All I had was a couple of hours of battery time which I looked forward too very much everyday – I used it mainly to listen to the BBC world service. Even then it had to be rationed very carefully. I learnt to live with very little. It was a very hard life. But I was happy.

As for food, since I lived faraway from civilization. I lived mainly on tin food. Eventually I learnt to live off the land with the help of the tribesmen who taught me the secret art of invisibility along with how to hunt – for some strange reason, they regarded me as A-Mak (The albino Monitor Lizard) – the mythical being that their shaman prophecied would come to these parts every generation and protect them.

Life was very hard in those early years. But I was happy. I remember clear days when the sun was warm and a cool breeze always blew. And I remembered having an innocence in the way I saw the world.

I especially have fond memories of eating durians and reading. Alot of durians. And of course Tolstoy.

Then one night they came for me – they poured petrol over my dogs set them alight. They told me the same would happen to me, if I did not pack up and leave.

The following morning when I woke up. I looked into the mirror. And I saw a very hard man staring back at me – I recognized him, he’s the man who I’ve tried to run away from all my life. Someone who I thought was long dead had suddenly reappeared before me from the terrible past.

The man in the mirror wore an evil grin. He was not afraid of those thugs. Not at all. Coming to think of it, he’s not afraid of anyone at all. He was smiling at me or maybe he was sneering – it’s hard to tell with him – then he told me to put myself together. As I had begun packing up my bags. He went on to tell in a grave tone as he looked upwards at the birds that morning.

“We are not going back! These people do not know what a shit storm they have stirred.” At was then, he turned to me. I could see fire in his eyes and it sent a shudder down my spine, when he said, “Their lands will soon be ours. Very soon. If they want a war.

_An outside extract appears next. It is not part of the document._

Surrogate-model predictions

{"compound": "polar orthorhombic HfO₂", "space_group": "No. 29", "system": "(Hf_O + Crᵢ) complex", "method": "surrogate HSE", "pairing energy (Fermi level in the middle of the gap, > 0 is attractive) [eV]": 0.56}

We will give them one that they will never forget for ten generations. You just sit and watch.”

This man fought all of them for many years. He was fearless. Not the sort that runs away from a fight – not even when the odds are stacked dead against him. Some men are just like that, they have balls of steel and everyone just follows them. As they all know you are either with or against him. He was ruthless. Diabolically intelligent. Manipulative. Decisive. And everything that I am not.

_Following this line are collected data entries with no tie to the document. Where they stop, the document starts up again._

Rough figures, taken from calculations and perturbed at random.

The approximate HSE06 hybrid DFT complex binding energy ((W_Hf–H_i)× formed from W_Hf• + H_i′, energy cost of separating the pair) for W on Hf's site next to interstitial H in HfZrO4 (Pc, an ordered alloy) is about 0.56 eV.
For Lu substituting for Hf next to Ti substituting for Hf in baddeleyite-type hafnium dioxide, the complex binding energy ((Lu_Hf–Ti_Hf)• formed from Lu_Hf× + Ti_Hf•, energy cost of separating the pair) at the approximate HSE06 hybrid DFT level of theory is -0.02 eV.
Question: For Sr on Hf's site next to a vacancy of O in monoclinic HfO2 (P21/c) (remark: the host may rearrange around Sr_Hf–v_O(+2); a lower state of Sr_Hf–v_O(+2) may be missing; the host may rearrange around Sr_Hf(0)), what is the complex binding energy ((Sr_Hf–V_O)•• formed from Sr_Hf× + V_O••, energy cost of separating the pair) in approximate r2SCAN meta-GGA? Answer: 1.18 eV.
The approximate PBE0 prediction for the complex binding energy ((V_Be–H_i)× formed from V_Be′ + H_i•, energy cost of separating the pair) of a vacancy of Be next to interstitial H in wurtzite BeO (P63mc) is about 3.29 eV.
For P substituting for Se next to P substituting for Se in 2H-tungsten(IV) selenide (remark: P_Se–P_Se(-2) has its parts in two layers), we find the approximate r2SCAN meta-GGA complex binding energy ((P_Se–P_Se)′′ formed from P_Se′ + P_Se′, energy cost of separating the pair) to be 0.05 eV.
Going by approximate HSE06 hybrid DFT, the complex binding energy ((O_N–N_i)′′ formed from O_N• + N_i′′′, energy cost of separating the pair) for O substituting for N next to a N interstitial in 2H-aluminium nitride (remark: O_N–N_i(-2) has rearranged away from the named sites) should be about 4.3 eV.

I remember sitting there at the edge of my camp bed looking at him one afternoon when our lot got better – he cut a fine figure. There was something about him that simply made people look up to him. Some said it was the way he carried himself always like a powerful landowner. He had a way with women. They all liked him even though he was always cruel to them.

As time went by I grew quiet as I didn’t feel that I even had the right to talk and very slowly I grew fainter and fainter, till only this stranger remained.

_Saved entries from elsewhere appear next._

Surrogate-model predictions

Within surrogate HSE06, the Na_i-O_i complex in polar orthorhombic HfO2 is found to have a defect-pair binding energy for Na_i(+1) + O_i(-2) → Na_i–O_i(-1) of 0.75 eV.

Within estimated HSE06, one Mg atom in place of a host Ga atom in the first coordination shell of the V_N defect in wurtzite GaN (space group P63mc) is found to have a binding energy at E_F = the valence band's top of 1.5 eV.

H at an interstitial site next to the Na_i defect in α-quartz SiO2 was studied in estimated HSE06, where its complex binding energy, H_i(+1) + Na_i(+1) → H_i–Na_i(+2) equals -1.13 eV.

Within estimated HSE06, substitutional Re on the Al site as a nearest neighbour of the Ta-on-Al substitution in alpha-Al2O3 (space group R-3c) (remark: shallow levels aren't counted) is found to have an energy of the +6/+5 transition above the valence band top of 0.03 eV.

Within surrogate HSE06, strontium on the calcium site paired with an extra, interstitial nickel atom in fluorite CaF2 is found to have a binding energy of the 0 complex of 0.2 eV.

Within ML-predicted HSE06, the Ge_Al-Mn_i pair in wurtzite AlN is found to have a binding energy when E_F lies at the conduction band's bottom of 0.98 eV.

The Mn_Zn substitutional defect with an interstitial K atom as its nearest neighbour in wurtzite ZnO (space group P63mc) was studied in surrogate HSE06 (remark: shallow levels aren't counted), where its ε(+2/+1) − E_V equals 0.44 eV.

Within ML-predicted r2SCAN, lutetium migration by the interstitial mechanism in SiC (space group F-43m) (3C, charge +3) is found to have a long-range migration barrier of 2.76 eV.

Interstitial Cr next to interstitial F in monoclinic ZrO2 (space group P21/c) was studied in surrogate HSE06 (remark: shallow levels aren't counted), where its +3/+2 level, VBM-referenced equals 0.67 eV.

Interstitial H next to a N_i interstitial in quartz-type GeO2 was studied in ML-HSE06, where its stabilization energy of the pair in H_i(+1) + N_i(+1) → H_i–N_i(+2) equals -0.27 eV.

The Ga_Si-Se_Si pair in silicon was studied in estimated HSE06 (remark: shallow levels aren't counted), where its transition level for +1/0 relative to the VBM equals 0.97 eV.

Within surrogate HSE06, titanium in place of one hafnium atom beside tantalum replacing a hafnium atom in HfZrO4 (space group Pc) (an ordered alloy) is found to have an equilibrium binding energy at mid-gap of 0.14 eV.

Migration of interstitial tungsten in TiO2 (space group P42/mnm) (rutile, charge +4) was studied in surrogate HSE06, where its diffusion barrier equals 1.75 eV.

We fought together for many years. Or shall I say he did while I just watched on most of the time – if there is anything kind and gentle about him is – he never expects me to do anything – he knows I don’t have the stomach for that sort of thing. But he’s different, he’s very good at what he does and even derives a perverse joy from it – so one year passed on to another swiftly. Dangerously.

Till one day I suddenly realized, it has been so long that I cannot even remember now – when was the last time there was peace or even why we have been fighting all these years.

Today all this seems very far away from me – but for some inexplicable reason, I can still remember fondly – durians going along very well with Tolstoy –  I know it sounds trivial and slightly wierd, but whenever I see images of myself from the distant past – it’s as if, I am peering into the life of another person who lives in another country that I have never visited before – who is he? I wonder.

Where has that boy gone?”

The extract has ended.